Like many other cultures, Koreans have many food traditions associated with holidays. On New Year's Day, Koreans always gather with their families and enjoy a steaming hot, nourishing bowl of dduk gook, Korean rice dumpling soup. (I call them rice "dumplings," though it is more often called rice "cake," but I've just found "cake" to be a very misleading term.)
I haven't quite figured out why we eat dduk gook on the first of the year. I'm sure there is some symbolism, as noodles in Chinese New Year represent a long life ahead, etc. I've asked my mother, and even she doesn't know the real meaning behind the dduk gook on New Year's Day. She only knows that, as do I now, we simply eat dduk gook. We've done this every year since as far back as I have a memory.

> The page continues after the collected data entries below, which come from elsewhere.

Calculated properties

compound & case & theory & remark & result \\
\hline
a Ge dangling bond (backed by two Ge and one O) near the interface of Al2O3 on Ge(001) & 0.3 Å into the Ge from interface 2, the lower (001) face of Ge against Al2O3, total charge +1, reaction: Ge-H + H on an anion → bare Ge + H2 & r²SCAN & one path at one site in one model; not checked against measurements & IS energy vs. isolated DB⁰ + H$_{2}$(g) + h⁺ at the Ge VBM -0.71 eV; transition-state energy relative to the isolated neutral dangling bond, gas-phase H$_{2}$ and a hole at the Ge valence-band maximum 0.56 eV; ΔE of the final state (reference: dangling bond alone at q = 0, free H$_{2}$, one hole at the Ge VBM) 0.36 eV \\
dangling bond on a germanium atom with two Ge and one O nearest neighbors, in the vicinity of the GeO$_{2}$/Ge(001) interface & 0.9 Å into the Ge from interface 1, total charge +1, reaction: Ge-H + H in a bond of the channel → bare Ge + H2 & HISS & one path at one site in one model; not checked against measurements & IS energy vs. isolated DB⁰ + H$_{2}$(g) + h⁺ at the Ge VBM -0.03 eV; ΔE of the final state (reference: dangling bond alone at q = 0, free H$_{2}$, one hole at the Ge VBM) 0.08 eV \\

{"formula": "MgZn2P2", "sg": "P-3m1, trigonal", "xc": "r2SCAN", "lowest zone-center optical phonon frequency (negative if imaginary) [cm-1]": 98.81, "orientation-averaged phonon thermal conductivity at 300 K [W m⁻¹ K⁻¹]": 3.495, "in-plane (⊥ c) lattice thermal conductivity at 300 K [W m⁻¹ K⁻¹]": 3.862, "lattice thermal conductivity parallel to c (300 K) [W m⁻¹ K⁻¹]": 2.760, "direction-averaged lattice contribution to the thermal conductivity at 300 K with every element isotopically pure [W m⁻¹ K⁻¹]": 3.544}
{"formula": "Ti3Si3Mo2Ru4", "sg": "I4/mmm, tetragonal", "xc": "SevenNet-0 (machine-learned potential)", "formation energy from the elements [eV per atom]": -0.75}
| formula | space group | theory | remark | ΔH_mix relative to PbO2 (I41/amd) and ZrO2 (I41/amd) [meV per atom] |
|---|---|---|---|---|
| ZrPbO4 | I-4m2 | RPA@r2SCAN | doubtful: the cell and its end members may not have kept one structure | 27.62 |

Simulation summary

| formula | space group | functional | formation energy [eV per atom] |
|---|---|---|---|
| rhombohedral CuCdS2 | #160 | MACE-MPA-0 (machine-learned potential) | -0.34 |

First-principles data

- La₅AgAl₄ (P4/mmm): r2SCAN shear modulus 26.3 GPa, Young's modulus 67.3 GPa, Poisson ratio 0.28, density 5.45 g/cm³, hydrostatic bulk modulus 50.6 GPa, universal anisotropy index 1.9
- C₁₇H₁₆OS (P1̄): r2SCAN+rVV10 shear modulus 3.8 GPa, Young's modulus 10.4 GPa, Poisson ratio 0.35, density 1.37 g/cm³, hydrostatic bulk modulus 11.5 GPa, universal anisotropy index 5.3
- LaCuAu₄Al₂ (R3̄m): r2SCAN shear modulus 36.7 GPa, Young's modulus 99.1 GPa, Poisson ratio 0.35, density 11.4 g/cm³, hydrostatic bulk modulus 109 GPa, universal anisotropy index 1.4
- SrAgBi₂ (I4/mmm): r2SCAN+rVV10 shear modulus 16.9 GPa, Young's modulus 44.6 GPa, Poisson ratio 0.32, density 8.81 g/cm³, hydrostatic bulk modulus 38.7 GPa, universal anisotropy index 0.85
- SrAuInGa₂ (Imm2): r2SCAN shear modulus 29.2 GPa, Young's modulus 75.9 GPa, Poisson ratio 0.30, density 7.86 g/cm³, hydrostatic bulk modulus 62.8 GPa, universal anisotropy index 0.25
- MnPd₂Pt₈ (C2/m): r2SCAN shear modulus 72.3 GPa, Young's modulus 197 GPa, Poisson ratio 0.36, density 18.3 g/cm³, hydrostatic bulk modulus 237 GPa, universal anisotropy index 0.37
- Zr4NS5 (C2/m): r2SCAN shear modulus 57.9 GPa, Young's modulus 141 GPa, Poisson ratio 0.22, density 4.69 g/cm³, hydrostatic bulk modulus 81.1 GPa, universal anisotropy index 0.40
- PtAl4Si (R-3m): r2SCAN shear modulus 41.8 GPa, Young's modulus 111 GPa, Poisson ratio 0.33, density 5.24 g/cm³, hydrostatic bulk modulus 107 GPa, universal anisotropy index 1.4
- GaCr₂Ti₂S₈ (Imm2): r2SCAN shear modulus 40.9 GPa, Young's modulus 103 GPa, Poisson ratio 0.26, density 3.56 g/cm³, hydrostatic bulk modulus 70.1 GPa, universal anisotropy index 0.19
- Ta₂AlC (R3m): r2SCAN shear modulus 126 GPa, Young's modulus 315 GPa, Poisson ratio 0.25, density 11.7 g/cm³, hydrostatic bulk modulus 207 GPa, universal anisotropy index 0.27 [experiment: Ta2AlC (211 MAX phase, P63/mmc): shear modulus 121 GPa, Poisson's ratio 0.2; Ta2AlC (P63/mmc): Young's modulus 292 GPa (polycrystal, experiment), density 11.82 g/cm³ (theoretical density from lattice parameters), bulk modulus 251 GPa (by compression in a diamond-anvil cell)]
- Co10AlB3 (Fm-3m): r2SCAN shear modulus 82.4 GPa, Young's modulus 220 GPa, Poisson ratio 0.34, density 7.79 g/cm³, hydrostatic bulk modulus 223 GPa, universal anisotropy index 0.31
- La₄SiN₂ (Cmcm): r2SCAN shear modulus 36.7 GPa, Young's modulus 94.9 GPa, Poisson ratio 0.29, density 6.29 g/cm³, hydrostatic bulk modulus 76.7 GPa, universal anisotropy index 0.06
- Mg4Au5Sb (P4/mmm): r2SCAN shear modulus 19.3 GPa, Young's modulus 54.1 GPa, Poisson ratio 0.40, density 10.8 g/cm³, hydrostatic bulk modulus 89.0 GPa, universal anisotropy index 1.5
- Cs₃CdH₅ (I4/mcm): r2SCAN shear modulus 8.7 GPa, Young's modulus 21.4 GPa, Poisson ratio 0.23, density 3.85 g/cm³, hydrostatic bulk modulus 12.8 GPa, universal anisotropy index 0.24
- Cu₂HgSnSe₄ (Pmn2₁): r2SCAN+rVV10 shear modulus 20.9 GPa, Young's modulus 56.4 GPa, Poisson ratio 0.35, density 6.51 g/cm³, hydrostatic bulk modulus 62.5 GPa, universal anisotropy index 0.37 [experiment: Cu2HgSnSe4 (stannite, I-42m): density 6.531 g/cm³ (300 K, X-ray)]
- Lu₃Ge₄ (Cmcm): r2SCAN shear modulus 57.6 GPa, Young's modulus 141 GPa, Poisson ratio 0.23, density 9.37 g/cm³, hydrostatic bulk modulus 85.8 GPa, universal anisotropy index 0.14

Every restaurant in LA's Koreatown serves dduk gook, but it's very easy to make at home. And of course, every family has their own little taste variations that have been taught from grandmother to mother to daughter.
"Sae-hae-bohk mahn-hee bah-duh-sae-yo!" (Happy New Year!)

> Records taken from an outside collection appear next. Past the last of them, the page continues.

Simulation summary

Se2 Te1 Zn3 (space group Cc, monoclinic)
functional: r2SCAN+rVV10
hole effective mass mh* at 2° from the (001) normal: 0.30 mₑ
hole mass 2° off the a-axis: 1.1 mₑ
hole effective mass along b: 1.1 mₑ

Dduk Mahn-doo Gook (Rice Cake/Dumpling Soup)
1 package dduk (oval slices)
8 c. rich chicken broth
4 cloves garlic, finely minced
2-3 T soy sauce (basically, to taste)
2-3 scallions (green parts only) cut into 2" long pieces
mahn-doo enough for all the people who are eating (fresh or frozen)
salt and pepper to taste
sesame oil to taste
toasted gim (seaweed, or nori), julienned/crumbled for garnish
Soak dduk in cold water for at least 20 minutes, or until soft.
In large pot, heat chicken broth, then add garlic (more if you prefer), soy sauce, scallions, and salt/pepper to taste, and let simmer for about 10 minutes (to flavor the broth).
Add mahn-doo to broth to cook, then add dduk. Allow to simmer until dduk is soft.
Lightly beat eggs, then stir slowly into simmering soup.
To serve, ladle into large bowls, drizzle with sesame oil, and sprinkle with sesame seeds and gim, if you'd like.
*Note: Once it is cooked, dduk does not keep well. Add only enough dduk to the soup that you know you will eat immediately. You can always add more later.